On Wed, 2020-10-28 at 18:19 +0000, Benjamin Schubert wrote:
> Hey,
> 
> Sorry for the late response. Responses inline
> 
> The TLDR would be that we cannot have user interaction and, in some cases it
> is not possible to know the dependencies before executing the code.
> We need to have this intermediate state of the system to prove it could work
> before moving to it and actually being able to restrict access to the sandbox.
>


Alright, you've made fair points in this thread, I also think we had
discussed a long time ago that we should allow the user to shoot
themselves in the foot if they so desire (Sander phrases this as
"giving them enough rope to hang themselves with").

Let's make the warning signs around this as loud as possible.

It would be nice for instance to have a summary (unconditional warning)
at load time of all elements which bought into this backdoor.

There are some other parts of this I still think are pertinent to
discuss, regardless of the bottom line of the proposal.

Consider the other replies inline to not have baring over the outcome
of the proposal...

[...]
> > This is after all why we developed plugins like the cargo plugin for
> > rust apps (some weird languages want to download dependencies from the
> > internet) - if we can write source plugins for these problematic
> > languages, this is a better avenue to pursue than to just give up and
> > open up the network at build time.
> 
> This is correct, however, it is not always possible to make it entirely
> automatic without user interactions.
> For large organizations, it is much better to be able to demonstrate that a
> system could work without user interactions first, and then moving the system
> up from a set point, therefore stopping regressions and progressively making
> the whole system better.

With the 'pip' plugin we have, we it should essentially only require an
initial run of `bst track` after appending the `pip` source to your
python build, so as to pick up the python dependencies and encode the
specific versions into your project.

I don't think this really counts as human actions any more than
migrating a build to use BuildStream otherwise does.

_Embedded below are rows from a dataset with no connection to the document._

## low-density amorphous structure of InGaZnO₄ at 5.53 grams per cubic centimetre, Zn atom (bonded to 4 O; 3.46 Å from the defect) at interstitial H (charge -1; as a hydroxyl; nearest metals Zn at 2.4 Å, Zn at 2.4 Å, Ga at 2.5 Å, In at 2.9 Å and Ga at 2.9 Å)
DFT (r2SCAN) results
remark: not checked against measurements; a learned potential made the glass; metals trap two of the electrons, and in HSE06 such forms are almost never as stable as charge +1; includes a lasting rearrangement of the glass; without the cell's charged background, about 0.2 eV higher per unit of positive charge; with the core hole its sign may differ
Zn 1s XPS binding energy shift (initial-state approximation) referenced to the mean of all Zn sites in the defect-free film: -0.08 eV
initial-state contribution to the Zn 1s binding energy shift, referenced to the same atom with no defect present: 0.07 eV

Computed values

[DFT-r2SCAN] InGaZnO₄ (space group #10), O–Mg complex (Oᵢ–Mg_Zn), Ga and Zn ordered in rows, charge +2 (remark: such values missed their lab check): initial-state O 1s BE shift vs. pristine bulk (one atom at 3.3 Å from the defect center, lower-valued of 2 distinct environments there) = 0.18 eV, O 1s BE shift vs. defect-free bulk in the initial-state approximation (single atom 3.3 Å from the defect centre, higher-valued of 2 environments at this distance) = 0.50 eV, initial-state O 1s core-level shift ΔEB with respect to the perfect crystal for the atom at 3.4 Å from the defect centre = 0.51 eV, initial-state O 1s core-level shift ΔEB with respect to the perfect crystal for the atom at 3.6 Å from the defect centre = 0.80 eV, initial-state O 1s core-level shift ΔEB with respect to the perfect crystal for the atom at 3.8 Å from the defect centre = 1.10 eV, initial-state O 1s core-level shift ΔEB with respect to the perfect crystal for the atom at 4.0 Å from the defect centre = 0.97 eV
[DFT-HSE06] near-interface dangling-bond defect on a C atom bonded to three Si atoms, in SiO₂ on the polar (0001)/(000-1) surfaces of 4H-SiC, 0.9 Å into the 4H-SiC from interface 2, the C face, (000-1), of 4H-SiC against SiO2 (remark: one site in one model): net spin moment, q = -1 = 0.00 μ_B, d_min of the C atom (bond to Si, q = -1) = 1.785 Å, partial charge of the carbon atom from intrinsic atomic orbitals, charge state -1 = -1.20 e
[HSE06 on r2SCAN geometries] a-In-Ga-O (cation ratio In:Ga = 1:5), O atom (neighbours Ga at 1.88 Å (which has 3 O), Ga at 1.89 Å (4 O), In at 2.19 Å (5 O); 2.31 Å from the defect) at an O vacancy holding one H (charge 0; as H on metal; the missing O was bonded to 1 In and 3 Ga; nearest metals Ga at 1.9 Å, Ga at 2.1 Å, In at 2.3 Å, Ga at 2.3 Å and In at 3.5 Å) (remark: not checked against measurements; a learned potential made the glass; it may ionize in a larger cell; this form is never the stable one in HSE06): A_iso(¹⁷O) = -74.0 MHz, ¹⁷O hyperfine principal value (smallest in magnitude) = -65.4 MHz, principal ¹⁷O hyperfine coupling constant of intermediate magnitude = -65.9 MHz, principal value of A(¹⁷O) with the largest magnitude = -90.7 MHz
[RPBE] adsorbed Si atom on Si-terminated NiSi(011) (MnP structure), ideal cut, lowest-energy termination (remark: the same calculation in r2SCAN missed its lab check on pure metals' adatoms): energy barrier to migration parallel to [100] = 0.63 eV, diffusion activation energy Q = E_f + Em along [100], stoichiometric crystal at 300 °C = 0.83 eV, Em (⊥ [100]) = 0.22 eV, effective diffusion barrier across [100], formation energy plus migration barrier, stoichiometric crystal at 300 °C = 0.43 eV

Maybe you are referring to other human actions I'm overlooking ?

> 
> > Do we have concrete examples of workflows which are difficult to port
> > which cannot be solved with source plugins we can write ?
> 
> The current `pip` source plugin (and friends) assume that the set of
> dependencies to install will be the same same regardless of which platform pip
> is running on and the python version that is used. This is not true as there
> are platform and version specific dependencies, etc.

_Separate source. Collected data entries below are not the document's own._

B5CN4 (Pmma) was studied in r²SCAN, where its E_f equals -0.99 eV per atom. HgSiO3 (R-3) was studied in r²SCAN0, where its volume per atom equals 16.7 Å³ per atom. vanadium tungsten silicide (VW2Si6) (I4/mmm) was studied in r²SCAN, where its volume per atom equals 13.1 Å³ per atom. intermetallic Mg3Ta3Pd4 (P4/mmm) (spin-orbit: if heavy) was studied in Ziman's formula (on r²SCAN's electron-phonon coupling, with PBEsol's spin-orbit correction), where its d ln ρe-ph/dT at T = 300 K (r2SCAN, SOC-corrected where applicable) equals 0.352 % per K. Within r²SCAN+rVV10, AlSi3C3N (R3m) is found to have an E_f of -0.63 eV per atom. Dy4MgAl3B16 (Pmm2) was studied in r²SCAN, where its shear modulus of elasticity equals 159 GPa and its Young's modulus equals 369 GPa. nickel vanadium oxide (NiV2O6) (C2/m) (gap: HSE06, wavelength: 193, period: 100, width: 30, height: 180) was studied in Meep, on r²SCAN+U with the gap of HSE06, where its 193 nm extinction ratio as a wire-grid polarizer equals 52.0 dB and its transmittance of the wire-grid polariser at a wavelength of 193 nm equals 22 %. Within r²SCAN, the (102) surface of GeTe2 (I41/acd) is found to have a surface energy σ of 0.22 J m⁻². BeSi4S9 (P42/mnm) was studied in r²SCAN, where its density ρ equals 2.12 g/cc, its energy above the lowest-energy combination of other phases equals 26 meV atom⁻¹ and its cohesive energy equals 4.31 eV per atom. AlSbO4 (Cmmm) was studied in DD-RSH-CAM with spin-orbit coupling, where its computed excess of the smallest direct bandgap over the fundamental bandgap at the DD-RSH-CAM level equals 0.00 eV. In the lab, ScNiSb (F-43m) shows a thermal conductivity of 8.1 W/(m K) (295 K, measured total). half-Heusler ScNiSb (F-43m) (temperature: 300) was studied in HSE06, where its κL along c at 300 K (HSE06, phonon BTE) equals 14.43 W m-1 K-1 and its relative increase in HSE06 κph at T = 300 K with all elements monoisotopic equals 3.5 %. Within r²SCAN, Tb2PS (R-3m) (remark: 4f moments left out) is found to have a net magnetization of 0.00 μB per atom. IrPt (R-3m) was studied in the Boltzmann equation for a metal (r²SCAN, scaled by Ziman's formula, with PBEsol's spin-orbit correction), where its electrical resistivity due to phonon scattering at 77 K in the Ziman approximation, using r2SCAN with any correction for spin-orbit interaction equals 2.23 micro-ohm cm. Within r²SCAN, titanium niobium boride (TiNbB4) (Immm) is found to have a resistivity ρ at 300 K of 6.0 micro-ohm cm. A (101) slab of thallium gold sulfide (TlAuS) (P42/nmc) was studied in r²SCAN, where its surface energy σ equals 0.24 J m⁻². Within anisotropic Eliashberg theory in r²SCAN, ordered CuSn0.75Ge0.25 (P-6m2) is found to have an anisotropic Eliashberg Tc (r2SCAN) of 0.5 K. Within r²SCAN, a (121) slab of calcium nickel oxide (CaNi2O4) (P2/c) is found to have a surface energy σ of 0.60 J m⁻². CoAg3 (P4/nmm) was studied in r²SCAN, where its bulk modulus K equals 118 GPa. Within r²SCAN, intermetallic TiFeIrAl (F-43m) (temperature: 300, carriers: electrons, doping: 19) is found to have a thermoelectric power factor (PF) anisotropy ratio, best/worst axis, with electron doping optimised for the best axis (AMSET, T = 300 K) of 1.0, a peak n-type ZT at 300 K with an assumed lattice thermal conductivity of 1.52, an electron deformation potential of 2.3 eV, an optical dielectric constant (AMSET input) of 28.5, a static dielectric constant used in AMSET of 44.7 and an effective PO phonon energy ħω_PO of 44 meV. Within r²SCAN+rVV10, Si4B30As4P (P-1) is found to have a net magnetization of 0.00 μB per atom. Within r²SCAN, the (115) surface of La3Ni3Si7 (Amm2) (no spin) is found to have a surface energy σ of 1.23 J m⁻². ordered Sb2Te0.5Se2.5 (P21/m) was studied in r²SCAN+rVV10, where its bulk modulus K equals 27 GPa. TcGa2Sn (P-421m) was studied in HSE06, where its computed bandgap energy equals 0.48 eV. Within the Boltzmann equation for a metal (r²SCAN, scaled by Ziman's formula, with PBEsol's spin-orbit correction), Hf2TaBe2Ge2 (Immm) (spin-orbit: if heavy) is found to have an electrical resistivity due to phonon scattering at 77 K in the Ziman approximation, using r2SCAN with any correction for spin-orbit interaction of 2.81 micro-ohm cm. Within r²SCAN, the cubic TiAl3(221) surface is found to have a surface energy σ of 1.39 J m⁻². HgCd2SeS2 (Imm2) (bands: hse06, direction: fastest, kelvin: 300, field: 100, length: 50) was studied in ensemble Monte Carlo (on r²SCAN's valleys corrected by HSE06), where its peak drift velocity vp of electrons equals 1.98 10⁷ cm/s, its applied field needed to bring electrons to 90% of their highest drift velocity equals 23 kV/cm, its mean electron velocity over the first 50 nm of travel (E = 100 kV/cm) equals 3.58 10⁷ cm/s and its Monte Carlo electron mobility along the field equals 910 cm²/Vs. Experimentally, ZnGa2Te4 (I-4) has a density of 5.67 g/cm³ (defect chalcopyrite, structure uncertain). Within r²SCAN+rVV10, defect chalcopyrite ZnGa2Te4 (I-4) is found to have a density ρ of 5.64 g/cc, an energy above the lowest-energy combination of other phases of -17 meV atom⁻¹ and a cohesive energy of 2.98 eV per atom. Experiment gives Cu2ZnGeTe4 (I-42m) a density of 6.067 g/cm³ (stannite, 300 K, X-ray). Within r²SCAN, Cu2ZnGeTe4 (I-42m) is found to have a density ρ of 5.92 g/cc, an energy above the lowest-energy combination of other phases of 12 meV atom⁻¹, a cohesive energy of 3.01 eV per atom and a N(EF) of 0.04 per eV per atom. Within r²SCAN, protactinium uranium carbide (Pa2U2C3) (C2/m) is found to have a volume per atom of 17.3 Å³ per atom. Mg2Hg2Te3I2 (P-3m1) was studied in r²SCAN+rVV10, where its volume per atom equals 32.9 Å³ per atom. Within PBEsol, intermetallic Pr2CuSn4 (Pnma) is found to have a density ρ of 7.83 g/cc and a N(EF) of 0.34 per eV per atom. Within r²SCAN+rVV10, AuScO2 (R-3m) is found to have a density ρ of 8.33 g/cc and a cohesive energy of 5.89 eV per atom.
DFT results

tetragonal lanthanum cobalt ruthenium germanide (La2Co3RuGe4) (P-4m2), point defect V_Ge[0] (next to 2 Co and 2 Ru), 30-atom cell, from the pure elements by optPBE-vdW (remark: doubtful: it includes the strain energy of another functional's geometry) => E_f 2.5 eV
La3Rh9B2Ge (P-3m1), neutral Rh vacancy (14-fold site), 30-atom cell, from the pure elements by DFT (PBEsol) => E_f 1.1 eV
CdZn3S3Se (P3m1), neutral S vacancy (site 3 of 6), 48-atom cell, from the pure elements by PET-OMat-S (machine-learned potential) => E_f 3.2 eV
tetragonal copper chromium selenide (CuCr5Se8) (I-4m2), point defect V_Cr[0] (6-fold site), 28-atom cell, from the pure elements by MACE-MPA-0 (machine-learned potential) => E_f 2.3 eV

Calculated properties

Crystal  Space group  Theory  Result
rhombohedral KBSe₂  R3̄c  r2SCAN+rVV10  nearest-neighbour B–Se distance 1.91 angstrom; nearest-neighbour K–Se distance 3.32 angstrom
orthorhombic TiCrB₄  Immm  r²SCAN  ρλ figure of merit along the worst transport axis 20.1 ×10⁻¹⁶ Ω m²; degree of spin polarization of the current -32 %
KHgCoCl6  C2  r2SCAN+U+rVV10  electron effective mass for density of states calculations 19 mₑ; 300 K effective density of conduction-band states N_C 2.1e+21 cm⁻³; energy of the next same-spin conduction band above the lowest conduction band 0.10 eV; hole effective mass 6.1 mₑ; effective hole mass in the layer plane 4.6 mₑ; density-of-states mass m_d* for holes 6.9 mₑ
monoclinic Rb₂LiNpCl₆  C2/m  r2SCAN+U  volume per atom 29.1 A^3/atom
orthorhombic Ba₂VO₄  Pnma  r2SCAN+U  nearest-neighbour V–O distance 1.78 angstrom; nearest-neighbour Ba–O distance 2.58 angstrom
RbCaNpBr6  P-31c  r2SCAN+rVV10  volume per atom 38.3 A^3/atom
MgCr2Se4  Fd-3m  HSE06  theoretical E_g 1.56 eV
hexagonal Zr₄ZnGaN₂  P6̄m2  r²SCAN  CIE 1976 lightness 77; redness (a*) -1; CIELAB b* -1; CIELAB chroma 1
monoclinic AgPdS₄  P2/c  r²SCAN  ρλ figure of merit along the worst transport axis 39.0 ×10⁻¹⁶ Ω m²
orthorhombic ScZnGaAl  Pmmm  r²SCAN  plasma energy ħω_p 5.71 eV; rms Fermi velocity ⟨v_F²⟩^(1/2) 8.64 ×10⁵ m/s; product of electrical resistivity ρ and carrier mean free path λ 13.7 ×10⁻¹⁶ Ω m²; lowest free-carrier plasma energy 5.61 eV; ω_p,max 5.85 eV; ρλ product along the best axis 12.9 ×10⁻¹⁶ Ω m²
KZr2(AsO4)3  R-3c  r²SCAN  avg. Bader charge (K) 0.90 e; avg. Bader charge (Zr) 2.80 e; avg. Bader charge (As) 2.93 e; avg. Bader charge (O) -1.27 e
tetragonal TiCrGe  I4/mmm  r²SCAN  DOS at the Fermi level 0.51 per eV per atom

This statement raises concern (and is the main reason for my elaborate
reply to this email).

If the pip plugin relies too heavily on host tooling to make invalid
inferences about what should be downloaded, this is a serious problem.

The pip plugin is supposed to simply encode up to date versions of
python dependencies which match up with the project's requirements at
track time, and then download those at build time.

If this behavior can vary depending on host pip, then that is a serious
bug in the `pip` plugin implementation - and probably needs to be
implemented differently (possibly without leveraging the `pip` code
itself at all).

> In more general terms, language-specific building tools that act as dependency
> managers and download the dependency based on the host platform they are
> running from. Again, this would not be a problem with user interaction and
> forcing one way of doing. However that is not an option for us.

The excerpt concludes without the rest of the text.